The intense media coverage of mass shooting incidents — from Columbine High School to Virginia Tech to the Pulse Nightclub — have spawned multiple social media campaigns to encourage media outlets to strictly limit the use of the accused killer’s name and instead focus on the victims.

The “Don’t Name Them” campaign, a collaboration between Texas State University, the I Love U Guys Foundation and the FBI, says it recognizes the balance between journalistic duty and sensationalism, arguing a line should be drawn early-on in a shooting event’s aftermath.

“It is journalistically routine to name the killer. It’s public record. And it is important to use their names and likenesses to apprehend them and bring them to justice,” the campaign writes on its website. “But once they are captured, it’s really no longer a part of the story, other than to create a call to action for a like-minded killer to take his plans and thoughts and make them into deeds.”

Wyllie wrote he “totally agrees” with Don’t Name Them, hence why he only uses a shooter’s name once in any article and for all subsequent mentions, he uses terms such as assailant, gunman, attacker, or terrorist.

Other high-profile news reporters have taken the criticism a step further and refused to name the killer entirely, such as CNN’s Anderson Cooper, who omitted the name of the Orlando Nightclub shooter during his coverage for the network in June.

Fox News anchor Megyn Kelly said last year — after media debate broke out over an Oregon sheriff’s decision not to identify the gunman who killed nine people at Umpqua Community College in October 2015 and his request that news organizations follow suit — it’s understandable if print media names the suspect, but “TV gives infamy [he] probably desired. Don’t!”

Not every news outlet, however, agrees withholding names and motives of mass shooters is a “responsible decision.”

In a 2014 editorial, Al Thompkins, Senior Faculty for Broadcast and Online at Poynter, criticized Sun News in Canada for its policy of refusing to name the suspect or investigate his motivations in an attack that left three Royal Canadian Mounted Police officers dead in New Brunswick.

Sun News said “scouring” the killer’s Facebook page and speculating motive “could actually encourage the perception that his heinous acts are somehow justified.”

“The policy sets up a false dichotomy,” Thompkins said. “Either be irresponsible and speculate or don’t report at all. It ignores the possibility that full, thoughtful reporting might lead to understanding and even prevention.”

Thompkins then referred to investigative reports from PBS Frontline and The Hartford Courant in the wake of Sandy Hook that explored the shooter’s motivations, “how he grew up and what we could learn about him that could help us understand what lead up to the Sandy Hook shooting.”

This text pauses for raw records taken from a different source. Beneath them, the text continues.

{"compound": "Co1 F6 K2 Mg1", "space_group": "P4/mmm, No. 123", "method": "ML-HSE06", "optical dielectric constant": 2.12}
{"compound": "TiAlFe9W5O26", "space_group": "P-1", "method": "ML-HSE06, on the structure from r²SCAN+U", "optical dielectric constant": 5.49}
{"compound": "La1 O6 Sb1 Si1", "space_group": "P2₁/m, No. 11", "method": "ML-r2SCAN", "electronic contribution to the dielectric constant from r2SCAN": 3.56}
{"compound": "Cs1 O5 Sc2 Y1", "space_group": "Pn3̄, No. 201", "method": "ML-r²SCANh", "optical dielectric constant": 3.76}
{"compound": "Cs1 Hg2 K3 Si2 Te8", "space_group": "P1̄, No. 2", "method": "ML-r²SCAN and r²SCAN+rVV10", "optical dielectric constant": 6.07}
{"compound": "C₄H₄N₆O₂", "space_group": "P2₁/c, No. 14", "method": "ML-HSE06, on the structure from r²SCAN+U", "high-frequency dielectric constant (HSE06)": 2.94}
{"compound": "La2TiPO6", "space_group": "P21/c", "method": "ML-HSE06", "optical dielectric constant": 4.66}
{"compound": "TiSnBr6", "space_group": "R-3", "method": "ML-r2SCAN", "electronic contribution to the dielectric constant from r2SCAN": 7.07}
{"compound": "C₁₅H₂₂O₃", "space_group": "P1, No. 1", "method": "ML-HSE06", "optical dielectric constant": 2.47}
{"compound": "Al1 In1 Ir1 O6", "space_group": "P3̄1c, No. 163", "method": "ML-r²SCAN and HSE06", "optical dielectric constant": 6.75}
{"compound": "Mg1 Se2", "space_group": "Pa3̄, No. 205", "method": "ML-HSE06, on the structure from r²SCAN", "high-frequency dielectric constant (HSE06)": 6.05}
{"compound": "Ca3 Co12 O38 Sb6 Te1", "space_group": "I4/m, No. 87", "method": "ML-r2SCAN", "optical dielectric constant": 5.83}
{"compound": "Eu2 Re6 S11", "space_group": "R3̄c, No. 167", "method": "ML-HSE06", "optical dielectric constant": 8.5}
{"compound": "Al2 O3 P2 Si1 Sr1", "space_group": "P2₁2₁2₁, No. 19", "method": "ML-HSE06", "optical dielectric constant": 4.15}
{"compound": "Mg2 N3 Nb1", "space_group": "C2/m, No. 12", "method": "ML-r2SCAN", "electronic contribution to the dielectric constant from r2SCAN": 8.2}
{"compound": "Na6 O4 Zn1", "space_group": "P4₂/nmc, No. 137", "method": "ML-r2SCAN", "optical dielectric constant": 2.93}
{"compound": "thorium dinitride", "space_group": "C2/c, No. 15", "method": "ML-HSE06", "optical dielectric constant": 7.85}
{"compound": "Bi2 Hg1 Se12 Si3 Tl6", "space_group": "I4̄2m, No. 121", "method": "ML-r²SCAN and r²SCAN+rVV10", "optical dielectric constant": 9.2}
{"compound": "strontium niobium oxynitride", "space_group": "Pmc2₁, No. 26", "method": "ML-r²SCANh", "optical dielectric constant": 5.84}
{"compound": "TaNbCu2O6", "space_group": "R3", "method": "ML-r²SCAN+U and HSE06", "optical dielectric constant": 5.93}
{"compound": "Ba2 Be3 H12 Ra1", "space_group": "P3̄m1, No. 164", "method": "ML-r2SCAN", "optical dielectric constant": 3.70}
{"compound": "P1 Pb1 Se1", "space_group": "P2₁/c, No. 14", "method": "ML-r2SCAN", "electronic contribution to the dielectric constant from r2SCAN": 13.7}
{"compound": "Be1 Cl6 Zn2", "space_group": "F222, No. 22", "method": "ML-r2SCAN", "electronic contribution to the dielectric constant from r2SCAN": 2.76}
{"compound": "Bi1 Fe1 La2 O15 S3", "space_group": "C2/c, No. 15", "method": "ML-HSE06", "optical dielectric constant": 3.36}
{"compound": "Sr4CrTiAs2O12", "space_group": "P-1", "method": "ML-HSE06, on the structure from r²SCAN+U", "optical dielectric constant": 4.39}
{"compound": "Ca1 La2 O4", "space_group": "Fd3̄m, No. 227", "method": "ML-r²SCAN and HSE06", "optical dielectric constant": 3.46}
{"compound": "F8 Ga2 K1 Rb1 Zr1", "space_group": "Fd3̄m, No. 227", "method": "ML-HSE06", "optical dielectric constant": 2.39}
{"compound": "Be1 Po4 Rb3 Sc1", "space_group": "Pm, No. 6", "method": "ML-r2SCAN", "optical dielectric constant": 5.08}
{"compound": "BeAl2GeAs4", "space_group": "I-42m", "method": "ML-r2SCAN", "electronic contribution to the dielectric constant from r2SCAN": 9.8}
{"compound": "Rb2TeSe3", "space_group": "P213", "method": "ML-HSE06", "optical dielectric constant": 4.21}
{"compound": "Bi2 Ca1 O4", "space_group": "R3̄m, No. 166", "method": "ML-r2SCAN", "electronic contribution to the dielectric constant from r2SCAN": 4.50}
{"compound": "CsAu2PO4", "space_group": "I-42d", "method": "ML-r2SCAN", "optical dielectric constant": 3.29}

“When we explore who the killers are, we come to more clearly understand their motives,” he said.

Washington Post columnist Erik Wemple implored other reporters to “ignore” the Oregon sheriff’s request because deep investigations into the lives of mass shooters “is a public service, not some nefarious ‘glorification’ quest.”

“And yes, it’s more critical to stopping future shootings than ‘focusing on the victims,” he said in an Oct. 2, 2015 editorial.

Wyllie said Wednesday he can’t control how CNN, the New York Times and other major news outlets report on mass shootings and doesn’t expect public demand for the coverage of such incidents will go away.

“In this day and age of an instant-gratification need for information on the part of the news media and the public, it is an impractical proposal that the killers’ names are simply buried and never uttered,” he wrote. “But we can all do a better job of shifting the focus and refraining from sensationalism.”